Even with that in mind, London appears in rude health. The City’s storied past in finance has made the place an enticing prospect for fintech start-ups, with the likes of Barclays, HSBC and RBS repeatedly backing accelerator schemes throughout the city.
Unlike the American government, which has often taken a hands-off approach to investment in Silicon Valley, the British government has also rolled out the Enterprise Investment Scheme (EIS) and Seed Enterprise Investment Scheme (SEIS) in the past few years, both of which use tax relief to try and entice investment in small companies.

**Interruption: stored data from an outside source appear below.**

Computed values

| Formula | Symmetry | System | Functional | Electron affinity [eV] |
|---|---|---|---|---|
| RbRuF6 | R-3m | (11-20) surface, 7.8 Å film | DFT-r2SCAN | 6.4 |
| Rb₂AgAuH₆ | I4/mmm | (100) surface, film 8.7 angstroms in thickness | DFT (LDA) | 2.3 |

Simulation summary

* α-quartz SiO2 in P3221, C on Si's site next to Mg on Si's site, charge -2, atom: Mg with 4 O at 1.89 to 1.93 Å, part of the defect: r2SCAN ΔSCF (remark: such values missed their lab check, which had only other elements; the frozen core may make Mg's shifts 10 to 20% too large) Mg 2p binding energy minus that of magnesium substituting for silicon in charge state -2 0.51 eV, Mg 2p BE shift due to initial-state effects, relative to the Mg-on-Si defect at q = -2 0.47 eV, final-state contribution to the Mg 2p core-level shift relative to Mg on the Si site in charge state -2 0.04 eV
* amorphous mixed oxide of indium, gallium and zinc in the atomic proportions 1:3:6, Ga atom (neighbours O at 1.81, 1.84 and 1.90 Å; nearest metal Ga at 2.73 Å; 1.64 Å from the defect) with the most spin in its sphere at an O vacancy (charge +1; the missing O was bonded to 2 Ga and 1 Zn; nearest metals Ga at 1.6 Å, Ga at 1.8 Å, Zn at 2.5 Å, Ga at 3.4 Å and Zn at 3.5 Å): HSE06 on r2SCAN geometries (remark: not checked against measurements; a learned potential made the glass; this method's Ga and In couplings were 30 to 70% too small in two measured radicals; the isotropic part lacks core polarization; this form is never the stable one in HSE06) ⁶⁹Ga Fermi-contact hyperfine constant 977 MHz, ⁶⁹Ga principal HFCC (smallest in magnitude) 909 MHz, intermediate-magnitude principal value of the ⁶⁹Ga hyperfine tensor 912 MHz, ⁶⁹Ga hyperfine principal value (largest in magnitude) 1110 MHz
* S substituting for Si at the Σ3 (112)[1-10] symmetric tilt grain boundary in fluorite CoSi2, areal solute density 0.96 atoms/nm²: r2SCAN + Landauer transport (remark: this method missed its lab check on pure metals' clean boundaries; may not be converged) change in specific resistance relative to the clean grain boundary -0.26 fΩ m², resistance-area product 1.45 fΩ m², mean electron reflection probability 54.0 %, area-normalised Landauer conductance, G/A 0.3728 ×10¹⁵ S/m²
* amorphous ternary oxide containing indium and gallium in a mole ratio of 1 to 1, O atom (bonded to 1 In and 2 Ga; 2.78 Å from the defect) at an O vacancy holding two H (charge 0; as two H on metals; the missing O was bonded to 2 In and 1 Ga; nearest metals Ga at 1.9 Å, In at 2.1 Å, In at 2.2 Å, Ga at 3.6 Å and In at 3.7 Å): HSE06 on r2SCAN geometries (remark: such values missed their lab check; a learned potential made the glass) oxygen-17 quadrupolar coupling C_Q 5.34 MHz
* Si(100)-(2×1), with one Cl on each dimer atom, etch step (*Ge)2SiCl2 + HCl(g) → (*Ge)SiCl3 + *GeH (HCl breaking the Si-Ge back bond; once the site has reacted with 1 Cl2; Ge in place of two of the site's Si neighbours), 1.18 nm² cell: r2SCAN+rVV10 (remark: includes the strain of a crowded layer) zero-point vibrational energy correction to the barrier from the adsorbed state -0.07 eV, ZPE(TS) − ZPE(separated reactants) -0.05 eV, change in zero-point energy on adsorption, before reaction 0.02 eV, zero-point energy correction to the reaction energy, from separated reactants to product 0.06 eV
* the product complex of the gas-phase silylation Rh(hfac)(CO)2 + SiH4 → Rh(SiH3)(CO)2 + Hhfac, singlet; Hhfac: hexafluoroacetylacetone (enol), hfac: hexafluoroacetylacetonate: r2SCAN-D4//ωB97X-D3(BJ) (remark: not checked against measurements) enthalpy relative to the separated reactants at 298 K 30.7 kJ/mol
* antipolar orthorhombic (Pbca) HfO2 with Si on 6.25% of the cation sites, clamped to the polar phase's (111) plane at +2% biaxial strain, in its own lowest orientation, one quasi-random Hf30Si2O64 cell: r2SCAN+rVV10 (remark: not checked against measurements) smallest of the three pseudocubic lattice parameters 5.038 angstrom, pseudocubic lattice parameter bpc, with apc ≤ bpc ≤ cpc 5.075 angstrom, longest edge of the pseudocubic cell 5.236 angstrom
* bare Cu(111), reaction AlMe2(OiPr) → C5H12AlO* + H* (by C-H scission; AlMe2(OiPr) = isopropoxodimethylaluminium) at a full inhibitor layer of butanethiol (bound by BuSH → C4H9S* + ½ H2; 6.1 per nm²), less one molecule per cell,, 1.48 nm² cell: rev-vdW-DF2//r2SCAN+rVV10 (remark: not checked against measurements; the inhibitors move aside, over an unknown barrier) ΔE, separated reactants → adsorbed products 0.04 eV
* dissociative electron attachment to gas-phase RuCl(CO) yielding Ru(CO)⁻ + Cl: ωB97M-V//ωB97X-D3(BJ) (remark: not checked against measurements; unsure, as CCSD(T) disagrees; a ground state's spin is unsure) 0 K thermochemical threshold energy 2.66 eV
* interstitial O₂ in amorphous In-Zn-O (In:Zn = 2:1), at a site beside a void where it rests at charge 0 as a triplet O2 molecule, with O bonded to Zn at 2.33 Å, and O bonded to Zn at 2.35 Å, Fermi level at the conduction band minimum, against O2 gas: r2SCAN meta-GGA (remark: a learned potential made the glass; not checked against measurements, and a related check on crystals missed; without dispersion; one site in one model; includes a lasting rearrangement of the glass) charged-state formation energy (q = -1) 0.13 eV, charged-state formation energy (q = -2) -0.30 eV
* amorphous mixed oxide of indium, gallium and zinc in the atomic proportions 2:2:1, O atom (bonded to 2 In and 1 Ga; 3.89 Å from the defect) at interstitial H (charge +1; as a hydroxyl; nearest metals Ga at 2.3 Å, Ga at 2.4 Å, Ga at 2.6 Å, Zn at 2.7 Å and In at 2.7 Å): r2SCAN meta-GGA (remark: such values missed their lab check; a learned potential made the glass) oxygen-17 quadrupolar coupling C_Q 4.83 MHz, quadrupole asymmetry parameter η 0.43
* hydroxylated α-Al₂O₃(0001) (15.3 bridging OH/nm²), band of the antisymmetric deformation of CH3 bonded to N (mixed with the antisymmetric deformation of CH3 bonded to Si; 4 modes per cell) at the reacting site after the step O-H* + SiMe2(NMe2)2 → O-SiMe2(NMe2)* + HNMe2, 1.4 nm² surface cell: DFT (PBEsol) (remark: such values missed their lab check in r2SCAN+rVV10; the product may have lower forms) harmonic band position averaged over modes with intensities as weights 1426 cm-1
* bixbyite indium oxide in Ia3̄, #206, titanium on the indium site neighboring an oxygen self-interstitial, charge 0, spin 1/2, on the In site with 6 O at a mean 2.19 Å, about C1 symmetry, nucleus: In with 6 O at 2.12 to 2.20 Å, 3.76 Å from the atom with the most spin: HSE06 hybrid DFT (remark: this charge is never the stable one; the isotropic part lacks core polarization) smallest-magnitude principal value of the ¹¹⁵In hyperfine tensor -43.2 MHz, A(¹¹⁵In) principal value (second largest in magnitude) -48.9 MHz, largest-magnitude principal value of the ¹¹⁵In hyperfine tensor -49.4 MHz
* HfZrO₄ (HZO) in Pc, #7, Mgᵢ diffusion, an ordered alloy, path: the lowest for long-range travel along one line, charge +2: r2SCAN meta-GGA (remark: a rival form or path lies close; not checked against measurements) migration barrier at a hydrostatic volumetric strain of -1.5% 2.428 eV, migration barrier at a hydrostatic volumetric strain of +1.5% 2.497 eV, migration barrier Em (ε_biaxial = +2%, (001) plane) 2.574 eV, activation energy for migration with uniaxial stress along [100] giving -1% strain 2.461 eV, activation energy for migration with uniaxial stress along [100] giving +1% strain 2.471 eV
* zinc-blende GeSi, magnesium on the silicon site, ordered host, defect in charge state -2: DFT (PBEsol) on-site IFC of Mg (isotropic) 8.1 eV/Å²
* amorphous mixed oxide of indium, gallium and zinc in the atomic proportions 1:1:2, In atom (neighbours O at 2.12, 2.15, 2.17, 2.22, 2.39 and 2.54 Å; nearest metal Zn at 2.87 Å; 4.62 Å from the defect) at an O vacancy (charge +1; the missing O was bonded to 1 In and 2 Zn; nearest metals Zn at 2.0 Å, Zn at 2.3 Å, In at 2.3 Å, Ga at 3.3 Å and Ga at 3.5 Å): HSE06 on r2SCAN geometries (remark: a learned potential made the glass; it may ionize in a larger cell; this form is never the stable one in HSE06) s-channel spin population in the atom's projector augmented-wave sphere 0.007 electrons, α minus β p-electron population in the atom's PAW sphere 0.001 electrons, l = 2 spin population in the atom's PAW augmentation sphere 0.001 electrons
* the aqueous cleavage of the Si-N bond of Si(SiH3)(NH2)2-NHSiH3 (a cluster model of silicon-rich nitride) by water, 3 further explicit waters, in pure water, associative path: PBE0-D3(BJ)/SMD//B3LYP-D4 (remark: this method missed its lab check) ΔG of the reactant complex vs. separated reactants (25 °C) 7.8 kJ/mol, first transition-state free energy referenced to the reactants at infinite separation (silicon–oxygen bond formation, 25 °C) 67.4 kJ/mol, G_rel of the 1st intermediate (adduct, T = 25 °C, referenced to separated reactants) -10.2 kJ/mol, G(TS2) − G(separated reactants) for H transfer at 25 °C 26.0 kJ/mol, second-intermediate free energy referenced to the free reactants (adduct, 25 °C) 26.6 kJ/mol, relative Gibbs energy of intermediate 3 (adduct, 25 °C, separated reactants = 0) 8.3 kJ/mol
* decomposition of surface-bound SiC into carbon and Si adatoms on Rh(111): optB88-vdW//rev-vdW-DF2 (remark: not checked against measurements) ΔE_rxn (species adsorbed separately) -0.46 eV
* thermal ALD of TiSi2 on Si-terminated C54-TiSi2(111) from Ti(N(CH3)2)2Cl2, then Si2Cl6, then H2, doses: 10 Pa for 2 s then 100 Pa for 10 s then 100 Pa for 10 s, with 5 s purges: a mean-field microkinetic model on rev-vdW-DF2 (worse than guessing on published processes) (remark: this model missed its lab check; growth from the precursor alone may be false; the model has no sink for the precursor's carbon, so any that stays limits growth; saturation is unsure, as dense layers rebuild the surface; no growth of TiSi2, with solid C favoured; that may be false, as this functional puts deposition too far uphill) net per-cycle Si growth at 100 °C 0.00 atoms/nm², net per-cycle Ti growth at 100 °C 0.00 atoms/nm², net per-cycle Si growth at 200 °C 0.00 atoms/nm², net per-cycle Ti growth at 200 °C 0.00 atoms/nm²
* Mg-substituted IrAl(110) (one Al replaced in the terminating Al/Ir plane): RPBE on rescaled rev-vdW-DF2 geometries (remark: the same calculation in rev-vdW-DF2 missed its lab check on pure metals) substitution energy of Mg for Al relative to bulk Mg and bulk Al 0.60 eV, segregation energy ΔE_seg referenced to a like site 4.4 Å beneath the surface (negative values favour this site) -0.21 eV
* BAs (boron arsenide) in F4̄3m, #216, (111) ISF, in-plane biaxial strain of −2% (negative = compressive), periodic array with 47 Å spacing: HSE06 on r2SCAN geometries (remark: not checked against measurements; a shift away from the gap comes only from the repetition) calculated decrease in band gap 0.002 eV, ΔE_VBM (E_VBM minus that of the perfect crystal) 0.045 eV, conduction band minimum relative to that of the pristine bulk 0.043 eV
* B-substituted wurtzite AlN (6.25% cation-site substitution), σ = 0, single SQS configuration, Al₄₅B₃N₄₈: r2SCAN+rVV10 (remark: this method missed its lab check) ε∞ (E ⊥ c) 4.25, electronic dielectric constant along [0001] 4.44
* CFC(O)O(a) → CC(O)O(a) + F(a) on the Ru(0001) facet: rev-vdW-DF2 (remark: this method missed its lab check) forward barrier Ea,fwd, referenced to the adsorbed reactant 0.32 eV
* CH3C(CH)CH2 adsorbed on Al-terminated Al3Ta(110): RPBE//rev-vdW-DF2 (remark: the same calculation in rev-vdW-DF2 missed its lab check) ΔEf [CH₄(g)/H₂(g) reference] 4.87 eV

More than that, back in 2010 the British government made a big push around "Tech City", a limp name for the cluster around the Silicon Roundabout. Since the drive the area has attracted the hackathons, investors and networking events that built the Valley.
Limeys trailing Yanks
One thing that often strikes those travelling between London and California is the exuberance and optimism of the Americans in comparison to the Brits, a distinction that has not gone unnoticed technologists.
"I think here investors might look at numbers and projections and accounts, while in America they look at the bigger picture," said Julian Carter, a founder of EC1 Capital.
Yet he added that one of the benefits of London, and by extension Europe, is that lack of maturity in the investment market. Competition for deals, Carter says, is less ferocious than in Silicon Valley.
London, with its proximity to Oxford and Cambridge and own clutch of universities, is also not lacking for its equivalent to Stanford. Salaries are also a lot lower. By Kniaz’s estimate a starter software engineering role in the UK commands a salary of between £32,000 and £38,000, at least half what one might earn in the Valley.
Those smaller salaries are also reflected in the value of the companies. Whilst Silicon Valley boasts the likes of Uber, which earlier this year claimed a $50bn value, the UK has yet to achieve a "decacorn", the crude new term for a $10bn firm.
For the venture capitalists CBR spoke to such a milestone is not too far away. According to Kniaz, the more money pours in the more talent moves in, the more start-ups are created, and so on. "I see it as a self-reinforcing thing," he said.
Perhaps by the time the first decacorn is born £25m plans to convert Silicon Roundabout into a glamorous square will have come to fruition. Whether "Silicon Square" will take off as a nickname is less certain.